The year was 1921. J. Frank Norfleet, after two years and 30,000 miles of pursuit, finally slapped handcuffs on “Mr. Stetson” in Florida. Stetson—real name Joe Furey—had swindled Norfleet out of $45,000 in North Texas.
“Well, you old trail hound, I never expected to see you out here,” Stetson said. “I thought we left you in Fort Worth, broke.”
Norfleet had no experience in law enforcement, city life or sophisticated cons. He was a rancher, a man who had always lived on the edge of the Texas frontier. So when he made up his mind to pursue the band of bunco men who conned him, he used the only tools he had: unfathomable patience, cutting for sign, camouflage by way of disguises and weaponry. He out-conned the con men.
Norfleet grew up on the Texas plains. He was a trail herder in his early days and eventually managed to buy his own ranch, near Lubbock. By the age of 54, he had finally accumulated some real wealth.

• **Assignment**
According to the Norfleet text, what was the real name of the man called "Mr. Stetson"?

• **Data**

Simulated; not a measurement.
{"formula": "LaCr3Ti4O12", "space_group": "Im-3", "property": "a calculation that gave no result", "of": {"calculation": "the spins' linear response", "settings": {"transition": "Curie", "functional": "r2SCAN"}}, "method": {"name": "the spins' linear response, for the crystal as relaxed in r²SCAN+U (U = 1 eV on Cr and 1.4 eV on Ti)", "program": "dft"}, "notes": ["The remaining notes are on the crystal's structure and ground state.", "r²SCAN+U can choose the wrong magnetic order, or give one to a crystal that really has none."], "caution": "The crystal's structure or ground state is in some doubt; see the notes after the results.", "structure": {"cell": {"a": 7.544}, "sites": [["La", "2a", 0, 0, 0], ["Cr", "6b", 0, 0.5, 0.5], ["Ti", "8c", 0.25, 0.25, 0.25], ["O", "24g", 0, 0.1822, 0.2989]], "relaxed_in": "r²SCAN+U (U = 1 eV on Cr and 1.4 eV on Ti)", "starting_structure": "a calculated one from the Open Quantum Materials Database"}, "ground_state": {"method": "r²SCAN+U", "program": "dft", "energy_above_hull_meV_per_atom": 29, "magnetic_order": "ferromagnetic", "kind_of_order_is_decided_in_this_method": false}, "notes_on_the_results": {"notes": ["The calculation in r²SCAN gave no ordering temperature. The response leaves out the U with which the crystal was relaxed. The response couldn't be completed, as happens where a moment dies on the finer mesh or the state is unstable, so there are no values.", "The remaining notes are on the crystal's structure and ground state.", "The lowest calculated mixture of competing phases rests on the fitted energy of Cr, with which that metal's compounds are usually off by 0.1 eV for each of its atoms, and seldom by over 0.3. Alloys and other metal-rich compounds of Cr are left out in r²SCAN+U, and one of them might lower the mixture.", "The magnetic order is undecided, since the lowest states are too close to rank with confidence.", "The crystal comes out as a metal with its U, which suits insulators: a U favours moments, and an order of charges or orbitals that would open a gap can be missed."]}, "run_times": {"this_calculation": ["r²SCAN single point (20 atoms, 4×4×4 k-mesh, spin-polarised, light settings): 18 s on 4 vCPUs (AMD EPYC).", "r²SCAN single point with exchange couplings, stopped by an error (20 atoms, 8×8×8 k-mesh, spin-polarised): 4.4 min on 16 vCPUs (AMD EPYC).", "Together these used 72 vCPU-minutes."]}}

• **Output of the task**
Joe Furey